▶ Exercise prompt
In the entries that follow, find the word "splitting" and report each line it is on.

-- Opening Marker --

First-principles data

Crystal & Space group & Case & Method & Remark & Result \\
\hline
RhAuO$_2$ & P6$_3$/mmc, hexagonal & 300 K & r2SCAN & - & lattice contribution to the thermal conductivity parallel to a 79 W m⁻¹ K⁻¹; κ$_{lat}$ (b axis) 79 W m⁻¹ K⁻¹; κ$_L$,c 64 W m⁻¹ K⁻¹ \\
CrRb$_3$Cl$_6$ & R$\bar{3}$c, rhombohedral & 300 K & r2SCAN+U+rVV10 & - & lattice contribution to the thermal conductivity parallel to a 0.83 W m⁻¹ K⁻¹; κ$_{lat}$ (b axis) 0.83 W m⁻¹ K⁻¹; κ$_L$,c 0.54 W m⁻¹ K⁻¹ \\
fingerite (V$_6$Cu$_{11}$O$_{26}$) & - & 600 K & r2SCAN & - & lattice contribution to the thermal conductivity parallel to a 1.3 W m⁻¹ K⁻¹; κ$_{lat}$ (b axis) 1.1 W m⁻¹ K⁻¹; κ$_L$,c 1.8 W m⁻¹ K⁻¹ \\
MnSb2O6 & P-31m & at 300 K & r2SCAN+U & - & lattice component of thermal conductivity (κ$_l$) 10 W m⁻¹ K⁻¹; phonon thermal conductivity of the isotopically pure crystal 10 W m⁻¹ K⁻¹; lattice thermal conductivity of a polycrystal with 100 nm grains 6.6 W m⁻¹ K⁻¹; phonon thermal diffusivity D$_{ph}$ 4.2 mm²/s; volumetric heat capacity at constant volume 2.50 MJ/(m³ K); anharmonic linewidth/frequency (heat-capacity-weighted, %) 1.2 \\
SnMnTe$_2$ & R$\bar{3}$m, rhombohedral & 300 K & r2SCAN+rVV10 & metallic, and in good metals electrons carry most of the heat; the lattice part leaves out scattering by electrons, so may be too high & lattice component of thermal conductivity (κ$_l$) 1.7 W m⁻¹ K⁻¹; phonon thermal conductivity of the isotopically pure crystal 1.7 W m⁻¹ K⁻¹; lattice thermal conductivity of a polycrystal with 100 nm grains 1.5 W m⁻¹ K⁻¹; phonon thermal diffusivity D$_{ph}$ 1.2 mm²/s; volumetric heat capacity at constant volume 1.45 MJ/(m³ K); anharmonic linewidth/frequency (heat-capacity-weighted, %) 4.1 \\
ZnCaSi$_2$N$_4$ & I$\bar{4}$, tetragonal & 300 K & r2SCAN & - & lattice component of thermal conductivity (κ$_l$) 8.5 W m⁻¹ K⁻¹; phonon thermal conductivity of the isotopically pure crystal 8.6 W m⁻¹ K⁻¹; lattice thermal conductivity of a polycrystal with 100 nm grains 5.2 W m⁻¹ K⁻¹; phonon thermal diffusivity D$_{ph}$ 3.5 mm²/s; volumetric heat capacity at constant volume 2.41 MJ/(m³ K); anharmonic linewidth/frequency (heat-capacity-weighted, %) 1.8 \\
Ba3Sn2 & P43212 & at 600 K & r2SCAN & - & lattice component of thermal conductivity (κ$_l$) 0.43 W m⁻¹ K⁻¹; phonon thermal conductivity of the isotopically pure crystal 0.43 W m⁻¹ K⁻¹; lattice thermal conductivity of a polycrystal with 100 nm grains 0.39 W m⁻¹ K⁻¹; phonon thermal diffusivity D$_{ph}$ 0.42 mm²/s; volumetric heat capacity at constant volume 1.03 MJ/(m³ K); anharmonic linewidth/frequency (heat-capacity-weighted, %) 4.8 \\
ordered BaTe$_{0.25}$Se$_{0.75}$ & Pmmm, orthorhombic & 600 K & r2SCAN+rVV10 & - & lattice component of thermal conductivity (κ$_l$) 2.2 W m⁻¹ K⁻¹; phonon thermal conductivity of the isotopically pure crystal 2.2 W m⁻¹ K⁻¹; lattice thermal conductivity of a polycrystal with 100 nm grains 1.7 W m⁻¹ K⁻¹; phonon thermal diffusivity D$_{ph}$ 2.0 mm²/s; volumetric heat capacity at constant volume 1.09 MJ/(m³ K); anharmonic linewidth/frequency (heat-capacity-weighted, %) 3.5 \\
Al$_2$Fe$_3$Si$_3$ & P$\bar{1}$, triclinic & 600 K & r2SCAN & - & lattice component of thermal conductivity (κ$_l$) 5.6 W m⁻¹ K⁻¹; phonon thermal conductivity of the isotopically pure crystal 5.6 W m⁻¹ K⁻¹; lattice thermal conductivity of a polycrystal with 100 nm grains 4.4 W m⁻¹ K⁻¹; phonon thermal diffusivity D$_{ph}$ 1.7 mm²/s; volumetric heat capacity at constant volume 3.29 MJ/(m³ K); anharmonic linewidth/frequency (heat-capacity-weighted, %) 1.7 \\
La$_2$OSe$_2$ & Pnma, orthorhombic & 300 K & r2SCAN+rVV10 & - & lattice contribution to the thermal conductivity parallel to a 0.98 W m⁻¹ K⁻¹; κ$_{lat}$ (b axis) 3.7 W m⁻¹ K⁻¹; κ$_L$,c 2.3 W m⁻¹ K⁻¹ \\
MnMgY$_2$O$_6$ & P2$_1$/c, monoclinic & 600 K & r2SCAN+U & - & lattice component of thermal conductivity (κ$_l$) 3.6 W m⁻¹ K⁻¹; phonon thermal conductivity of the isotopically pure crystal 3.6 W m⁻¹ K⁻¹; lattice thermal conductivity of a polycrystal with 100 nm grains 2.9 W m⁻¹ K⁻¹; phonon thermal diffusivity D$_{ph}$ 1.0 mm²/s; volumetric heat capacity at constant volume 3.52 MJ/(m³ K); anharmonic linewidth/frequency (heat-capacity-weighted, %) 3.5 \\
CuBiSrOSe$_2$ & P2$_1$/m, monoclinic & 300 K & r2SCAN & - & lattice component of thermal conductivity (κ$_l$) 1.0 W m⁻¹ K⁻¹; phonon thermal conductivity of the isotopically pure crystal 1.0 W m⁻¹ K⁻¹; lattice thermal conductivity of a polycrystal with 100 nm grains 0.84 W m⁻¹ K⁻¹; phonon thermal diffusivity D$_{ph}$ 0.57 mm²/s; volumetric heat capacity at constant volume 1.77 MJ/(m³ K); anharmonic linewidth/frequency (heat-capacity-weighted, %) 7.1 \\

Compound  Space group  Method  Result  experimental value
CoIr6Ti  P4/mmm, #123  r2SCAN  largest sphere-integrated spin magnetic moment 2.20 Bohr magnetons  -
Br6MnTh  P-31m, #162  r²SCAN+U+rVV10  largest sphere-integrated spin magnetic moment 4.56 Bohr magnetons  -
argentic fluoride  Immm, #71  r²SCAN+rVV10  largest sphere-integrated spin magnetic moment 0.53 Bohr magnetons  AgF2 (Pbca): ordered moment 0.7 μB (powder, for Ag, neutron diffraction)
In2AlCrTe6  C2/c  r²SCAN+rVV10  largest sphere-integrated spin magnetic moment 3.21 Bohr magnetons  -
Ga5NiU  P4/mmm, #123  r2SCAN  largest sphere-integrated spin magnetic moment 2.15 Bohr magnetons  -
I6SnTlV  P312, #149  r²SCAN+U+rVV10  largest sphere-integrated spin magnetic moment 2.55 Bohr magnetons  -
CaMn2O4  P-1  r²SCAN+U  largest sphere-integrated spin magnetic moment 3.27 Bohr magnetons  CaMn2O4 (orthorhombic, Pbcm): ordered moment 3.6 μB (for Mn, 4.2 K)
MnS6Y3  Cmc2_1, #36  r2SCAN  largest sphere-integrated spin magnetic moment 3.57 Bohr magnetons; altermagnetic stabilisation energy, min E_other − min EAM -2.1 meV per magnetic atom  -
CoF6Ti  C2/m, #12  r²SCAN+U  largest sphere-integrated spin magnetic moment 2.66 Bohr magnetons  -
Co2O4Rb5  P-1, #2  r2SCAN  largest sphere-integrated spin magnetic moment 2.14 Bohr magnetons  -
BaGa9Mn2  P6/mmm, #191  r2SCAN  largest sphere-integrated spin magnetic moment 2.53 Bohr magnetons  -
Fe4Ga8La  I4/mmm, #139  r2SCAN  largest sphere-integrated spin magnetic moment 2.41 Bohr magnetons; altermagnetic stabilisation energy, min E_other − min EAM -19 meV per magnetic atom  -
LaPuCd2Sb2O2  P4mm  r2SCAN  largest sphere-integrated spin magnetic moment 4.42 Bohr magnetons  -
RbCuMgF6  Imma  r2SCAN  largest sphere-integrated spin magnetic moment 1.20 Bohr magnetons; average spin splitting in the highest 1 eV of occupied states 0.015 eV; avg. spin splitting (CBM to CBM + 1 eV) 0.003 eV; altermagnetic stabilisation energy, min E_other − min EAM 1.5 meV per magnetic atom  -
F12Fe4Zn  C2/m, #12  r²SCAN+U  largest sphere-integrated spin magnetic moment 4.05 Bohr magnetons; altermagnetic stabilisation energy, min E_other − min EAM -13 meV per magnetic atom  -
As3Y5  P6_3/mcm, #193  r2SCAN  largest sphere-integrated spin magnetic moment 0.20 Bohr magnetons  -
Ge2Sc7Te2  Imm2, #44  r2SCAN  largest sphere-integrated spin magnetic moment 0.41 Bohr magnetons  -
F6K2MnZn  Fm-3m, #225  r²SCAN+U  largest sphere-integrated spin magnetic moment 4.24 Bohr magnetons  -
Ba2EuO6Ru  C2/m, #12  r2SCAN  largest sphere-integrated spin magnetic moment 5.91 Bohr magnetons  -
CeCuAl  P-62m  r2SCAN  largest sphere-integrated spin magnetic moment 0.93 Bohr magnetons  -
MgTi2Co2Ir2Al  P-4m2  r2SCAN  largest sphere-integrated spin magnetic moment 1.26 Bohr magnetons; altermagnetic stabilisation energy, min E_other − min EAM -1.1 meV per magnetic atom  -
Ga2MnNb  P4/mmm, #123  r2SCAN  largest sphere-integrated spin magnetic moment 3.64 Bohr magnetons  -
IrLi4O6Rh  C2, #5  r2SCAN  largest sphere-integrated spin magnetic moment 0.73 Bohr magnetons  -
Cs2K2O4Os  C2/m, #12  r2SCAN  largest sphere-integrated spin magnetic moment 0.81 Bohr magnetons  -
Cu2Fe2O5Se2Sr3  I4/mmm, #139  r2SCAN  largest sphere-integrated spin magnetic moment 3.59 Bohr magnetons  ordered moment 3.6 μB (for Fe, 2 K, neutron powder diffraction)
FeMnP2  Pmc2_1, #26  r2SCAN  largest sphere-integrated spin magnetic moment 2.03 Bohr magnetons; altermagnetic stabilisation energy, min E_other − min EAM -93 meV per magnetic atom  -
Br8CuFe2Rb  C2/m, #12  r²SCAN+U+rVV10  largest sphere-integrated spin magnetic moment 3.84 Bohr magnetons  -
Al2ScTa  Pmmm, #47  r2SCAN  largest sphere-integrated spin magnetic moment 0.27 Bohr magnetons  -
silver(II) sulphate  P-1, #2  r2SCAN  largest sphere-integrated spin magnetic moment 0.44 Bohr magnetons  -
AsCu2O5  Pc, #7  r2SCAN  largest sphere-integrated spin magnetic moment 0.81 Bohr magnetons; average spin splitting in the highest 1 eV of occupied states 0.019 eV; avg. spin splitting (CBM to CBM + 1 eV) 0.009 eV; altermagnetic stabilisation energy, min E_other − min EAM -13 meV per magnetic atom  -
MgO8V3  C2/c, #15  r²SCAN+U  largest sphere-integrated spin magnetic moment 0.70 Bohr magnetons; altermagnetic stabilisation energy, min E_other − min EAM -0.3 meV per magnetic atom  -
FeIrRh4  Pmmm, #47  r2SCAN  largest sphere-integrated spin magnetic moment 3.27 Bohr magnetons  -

-- Closing Marker --

▶ Result
RbCuMgF6  Imma  r2SCAN  largest sphere-integrated spin magnetic moment 1.20 Bohr magnetons; average spin splitting in the highest 1 eV of occupied states 0.015 eV; avg. spin splitting (CBM to CBM + 1 eV) 0.003 eV; altermagnetic stabilisation energy, min E_other − min EAM 1.5 meV per magnetic atom  -
AsCu2O5  Pc, #7  r2SCAN  largest sphere-integrated spin magnetic moment 0.81 Bohr magnetons; average spin splitting in the highest 1 eV of occupied states 0.019 eV; avg. spin splitting (CBM to CBM + 1 eV) 0.009 eV; altermagnetic stabilisation energy, min E_other − min EAM -13 meV per magnetic atom  -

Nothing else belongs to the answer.